On the plane ride over, I was enthralled with the book “Divine Initiation” –it’s the book that the guru, Bhagavan Shanmukha, of Shri Kali Ashram wrote. I love all the history and facts that he pulled together to debunk what people thought was the interpretation of the Vedas. It was something familiar to me because I was always annoyed how Pastors and other leaders in the church would use verses from the Bible completely out of context. I love history so I was highlighting like a mad woman, knowing I wanted to read it over again and ask the guru questions later when I met him.
What I loved even more about what I was reading was that at the core of the Vedas it’s actually monotheistic, meaning they believe that there is only one God. I remember being a Christian and people would describe Hinduism as a belief that had many gods which was blasphemous, or that they were idol worshippers or heathens or secular or devil worshippers or that they would all burn in hell for not believing in the one true God. Actually to be honest I heard Christians say a lot of this about all kinds of religions. I realize now that they were just afraid of what they didn’t know.
We hold on to things that have formed our reality and we grasp on to those truths to understand our existence and we believe these truths because it gives us an understanding of where we’ve come from and who we are. We hold on so tightly to what we’ve been told or what we have learned without allowing room for growth or new understandings to expand our perception of this reality. That’s exactly what happened to me. I believed in Christianity. I believed in what everyone taught me and I held on tightly refusing to let new information change my perception even if I resonated with it. I blindly followed without seeking my own truth and it led to the collapse of the comprehension of my self and to my entire world falling apart.

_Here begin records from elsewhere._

Relaxed structures: Cs2PtI6

One point defect at a time was put into Cs2PtI6: Cs vacancy; Pt vacancy. The perfect cell has 36 atoms. Its lattice was held, and the atoms relaxed.

Cs2PtI6 (Fm-3m), relaxed in PBEsol (GPAW):
{"group": "Fm-3m", "cell": {"a": 11.29}, "sites": [["Cs", "8c", 0.25, 0.25, 0.25], ["I", "24e", 0, 0, 0.2377], ["Pt", "4a", 0, 0, 0]]}

A neutral Cs vacancy in Cs2PtI6 (Fm-3m), 36-atom cell, spin-polarized, relaxed in PBEsol (GPAW):
{"group": "P-43m", "cell": {"a": 11.29}, "sites": [["Cs", "1b", 0.5, 0.5, 0.5], ["Cs", "3c", 0, 0.5, 0.5], ["Cs", "3d", 0, 0, 0.5], ["I", "12i", 0.0138, 0.2506, 0.7494], ["I", "12i", 0.2505, 0.2505, 0.5113], ["Pt", "4e", 0.2508, 0.2508, 0.7492]]}

A neutral Pt vacancy in Cs2PtI6 (Fm-3m), 36-atom cell, relaxed in PBEsol (GPAW):
{"group": "Pm-3m", "cell": {"a": 11.29}, "sites": [["Cs", "8g", 0.2456, 0.2456, 0.2456], ["I", "6e", 0, 0, 0.2747], ["I", "6f", 0.2374, 0.5, 0.5], ["I", "12h", 0, 0.2621, 0.5], ["Pt", "3c", 0, 0.5, 0.5]]}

When I walked away from Christianity I didn’t walk away from the truths I believed and knew were true from my own personal experience. I walked away from religion, people, and false teachings. I got tired of people telling me how to live my life and using fear and the Bible to make me live a certain way. I got tired of people who were leaders but used their pain to control others. I got tired of Christians hating and judging and using the Bible out of context to justify their cruel actions. I got tired of the church spending money on material possessions instead of helping those in need. I got tired of people being comfortable with Sunday teachings but never really applying what they learned. I got tired of all the judgments. I got tired of being judged.
I was fed up with all the BS so I decided to leave Christianity and become a sinner. I wanted to see if God would strike me down or make me suffer for my sins. I wanted to understand this angry judgmental God the church had painted. Don’t get me wrong, the church also painted a loving God, but there was this cruel God that seemed to exist and I had to find out what was true. I moved to Austin and started drinking and hanging out with all the heathens. I took a shit ton of drugs. I had sex outside of marriage. I did whatever the fuck I wanted to and it was one of the most liberating and freeing experiences I ever had. And it was also one of the darkest, painful, heart wrenching points in my life.
On my second night at the ashram I got to meet Bhagavan. He talked of many things. How we move too fast and we need to learn how to slow down. How people don’t really understand yoga –morphing it into things it was never meant to be. How all the answers we seek are inside of ourselves. How fear traps us. How we don’t need to compete with others or with our own self. How we have forgotten to just be. The importance of rest in life, but also between each asana pose. How we think too much. How we must learn to feel more rather than think. How women were afraid to be themselves because of sin. That we must have freedom and be ourselves. That at the foundation of Tantra is that we are all divine, beautiful and perfect.
Everything he said resonated with me. I had freed myself to just live—to experience life without fear. Granted I learned some of these things in Christianity, but what I love about this path is it’s full of so much freedom instead of fear, guilt, and shame. The ashram doesn’t discriminate any religion or belief system. People come here from all kinds of backgrounds. All they teach us is truth and none of it is forced upon us. If we choose not to believe in something no one is going to debate with us. If we decide to integrate these truths into whatever we believe than so be it. It’s actually really beautiful and a lot more peaceful than the world I came from. I don’t think I’ll ever claim that I belong to any faith or belief system ever again, but I do know this is exactly where I’m supposed to be.
Although I don’t claim Chirst as my Lord and Saviour any longer I do thank him for showing me and so many others the way. Christ was and is a perfect example of how we can unify with the Spirit of God and become whole. I’ve experienced this with Christ and I thank him for showing me all the truths he has. I will always be grateful for his soul, but I’m ready to take the journey that Christ did. I’m learning that Christ actually went to India to study under a guru and that’s exactly what I’m doing. I’m following Christ’s footsteps and making my own path to the light.
I no longer choose to live in fear, shame or guilt. I no longer believe in a God who sends people to burn eternally. I no longer believe that any of us are sinners.
I believe we were meant to live in joy and perfect peace. I believe in a loving God who has a perfect plan where hell does not exist. I believe in a God who sees us all as divine, beautiful and perfect.